In August 2010, barely two months after Benigno Aquino III assumed into office, a busload of tourists was commandeered by a dismissed policeman. The latter shot to death 8 passengers, all of them Chinese tourists. In the movie, an Eduardo Aquino was connected with the hijacked bus.
The third event is the Maguindanao massacre of 2009. A convoy of vehicles were ordered to stop at a checkpoint manned by armed renegades in Maguindanao. 57 passengers, including 25 media people, were then killed and haphazardly buried along with the vehicles.
In Birdshot, the highly memorable, final shot of the burial place inside the Davao eagle sanctuary recalls horrific incidents in the Philippines. Prominent among the bodies is that of a half-buried corpse with a hand held up as if surrendering or meekly pleading for mercy. As I'm writing this, I imagine it to be extra-judicial killing victim Kian delos Santos begging the police to have mercy.
Tama na po. May test pa po ako bukas!
The haphazard burial of the bodies recalls the Manila Film Center accident in 1981. Scores of workers were buried in an avalanche of quick-drying cement. There were stories of breathing workers buried alive because the Center was being rushed for the opening night of the Manila International Film Festival. A worker or two might have raised their hands trying to wave off the incoming rush of cold cement.

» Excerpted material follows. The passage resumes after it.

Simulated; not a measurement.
{"formula": "NaNiPu2S4", "space_group": "Cmcm", "property": "electric field gradients and quadrupole couplings", "method": {"name": "r²SCAN", "program": "our DFT code", "known_error": "In our tests on 74 crystals, none a known magnet or with a U, 83 quadrupole couplings lay typically 10% from the measured ones, but small ones can be far off, and in four salts with nearly degenerate d orbitals Fe's Mössbauer splittings were mostly 1.6 to 3 times too large."}, "notes": ["The gradients are for atoms at rest. Vzz is the tensor's principal value of largest size. A coupling is the size of eQVzz/h, for the isotope's tabulated quadrupole moment Q (Stone, IAEA, INDC(NDS)-0833, 2021). A site's number counts its element's sites in the structure's order.", "Spin–orbit coupling is left out, which can move the gradients at and beside Pu. In our tests it moved some heavy elements' by next to nothing, and Bi's in Bi₂Se₃ by over half.", "The gradient at Ni is less sure than the known error says. In our repeats of gradients over 0.3 × 10²¹ V/m² that passed our other checks, our DFT code's and VASP's sizes differed by over a quarter at 17 of 48 sites of Ni and 12 of 44 of Ir, against 4% of all others.", "The gradients are those of the magnetic state, whose order, uneven filling of the orbitals or slight distortion can give a site a gradient or an asymmetry that the structure's symmetry forbids. Where it makes a site's atoms differ, the largest is given. An NQR line leaves out the hyperfine field of that order, which would split it.", "The remaining notes are on the crystal's structure and ground state.", "A partly filled 5f shell has several states in r²SCAN, and a calculation can end in one that is up to 0.1 eV per atom above the lowest, with another gap and another ranking of the magnetic orders. In our tests, r²SCAN's volumes for metals with moments on plutonium ran from 6% too small to 10% too large.", "The ground state's moments on plutonium are the spins alone, without the orbital moments that spin–orbit coupling brings. The real moments on plutonium, and their order, may be quite different, and in many such metals they vanish.", "DFT can miss strong correlation in the 5f bands of plutonium, so the real states at the Fermi level may be quite different.", "Without a U, r²SCAN can turn an insulating sulfide or selenide with moments into a metal, as r²SCAN did GaV₄S₈ in our tests, though most such metals had no gap in HSE06 either.", "r²SCAN can give a metal moments that are too large, or that the real one lacks, and can choose the wrong order."], "caution": "Some of these results are doubtful; see the notes after them.", "structure": {"cell": {"a": 3.943, "b": 13.377, "c": 13.558}, "sites": [["Na", "4c", 0, 0.1095, 0.25], ["Ni", "4c", 0, 0.8438, 0.25], ["Pu", "8f", 0, 0.3653, 0.0615], ["S", "4a", 0, 0, 0], ["S", "4c", 0, 0.433, 0.25], ["S", "8f", 0, 0.266, 0.6206]], "relaxed_in": "r²SCAN", "starting_structure": "a calculated one from the Alexandria database"}, "values": {"sites": {"Na": {"Vzz_1e21_V_per_m2": 0.21, "asymmetry": 0.18, "Vzz_axis": "along c", "isotope": "23Na", "quadrupole_coupling_size_MHz": 0.535, "highest_NQR_line_MHz": 0.269}, "Ni": {"Vzz_1e21_V_per_m2": -3.64, "asymmetry": 0.75, "isotope": "61Ni", "quadrupole_coupling_size_MHz": 14.3, "highest_NQR_line_MHz": 7.77}, "Pu": {"Vzz_1e21_V_per_m2": null}, "S1": {"Vzz_1e21_V_per_m2": -1.01, "asymmetry": 0.13, "isotope": "33S", "quadrupole_coupling_size_MHz": 1.69, "highest_NQR_line_MHz": 0.846}, "S2": {"Vzz_1e21_V_per_m2": -5.45, "asymmetry": 0.68, "isotope": "33S", "quadrupole_coupling_size_MHz": 9.15, "highest_NQR_line_MHz": 4.92}, "S3": {"Vzz_1e21_V_per_m2": 3.77, "asymmetry": 0.13, "isotope": "33S", "quadrupole_coupling_size_MHz": 6.33, "highest_NQR_line_MHz": 3.17}}}, "ground_state": {"method": "r²SCAN", "program": "our DFT code", "energy_above_hull_meV_per_atom": 61, "magnetic_order": "ferrimagnetic", "kind_of_order_is_decided_in_this_method": false}, "notes_on_the_results": {"notes": ["In 10²¹ V/m², Vzz comes out as −11.0 (asymmetry 0.67) at Pu. That isn't given as a value, since the f shell may be partly filled, and this calculation can't be relied on for which of its orbitals are filled.", "At Ni, S1, S2 and S3, a coarser mesh of k-points may change the gradient by up to a quarter, or by 0.04 × 10²¹ V/m² where it is small.", "The remaining notes are on the crystal's structure and ground state.", "The magnetic order is undecided, since the lowest states are too close to rank with confidence.", "Spin–orbit coupling takes the ground state's density of states at the Fermi level from 0.40 to 0.85 per eV per atom. So large a change may come from a sharp peak, and is then unreliable."]}, "run_times": {"this_property": ["Our DFT code, r²SCAN single point with electric field gradients, 2 runs (16 atoms, spin-polarised): 2.6 min (324 k-points) and 3.8 min (576 k-points) on 16 vCPUs (Intel Xeon)."]}}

To the millenials, the final shot vividly recalls the Maguindanao massacre.
More importantly, the final shot also recalls extra-judicial killings in Davao. In 2009, Commission on Human Rights Chairperson Leila de Lima, investigating the so-called Davao Death Squad, dug up human bones from a 'mass grave' in Davao City.
The perpetrators of these incidents tried to cover up their crimes in different ways. Bodies were buried in cement or mass graves. Maya's father buried the shotgun in their yard. On the other hand, big shots bully their critics or subordinates into submission. Policeman Domingo (Arnold Reyes) transmogrified into a brutal police monster after receiving overt threats.
Birdshot reminds people that covering up a crime will do them no good. Ultimately someone, a courageous media reporter, a dedicated police investigator, or a persistent human rights activist, will unearth the truth and expose their shortcomings. Maya's father Diego underwent torture and died.
Birdshot suggests that police corruption and brutality did not end with the lifting of Marcos Martial law. Abuses by PNP personnel exist until today. Human rights activists should not turn a blind eye on these abuses.
Courageous human rights activists are a rare species like the Philippine eagle. With their sharp eyes, they keenly monitor the happenings around the country. They remain focused and determined in pointing out abuses of the police and the military. They should not be mindlessly shot down or threaten with death. They should be protected.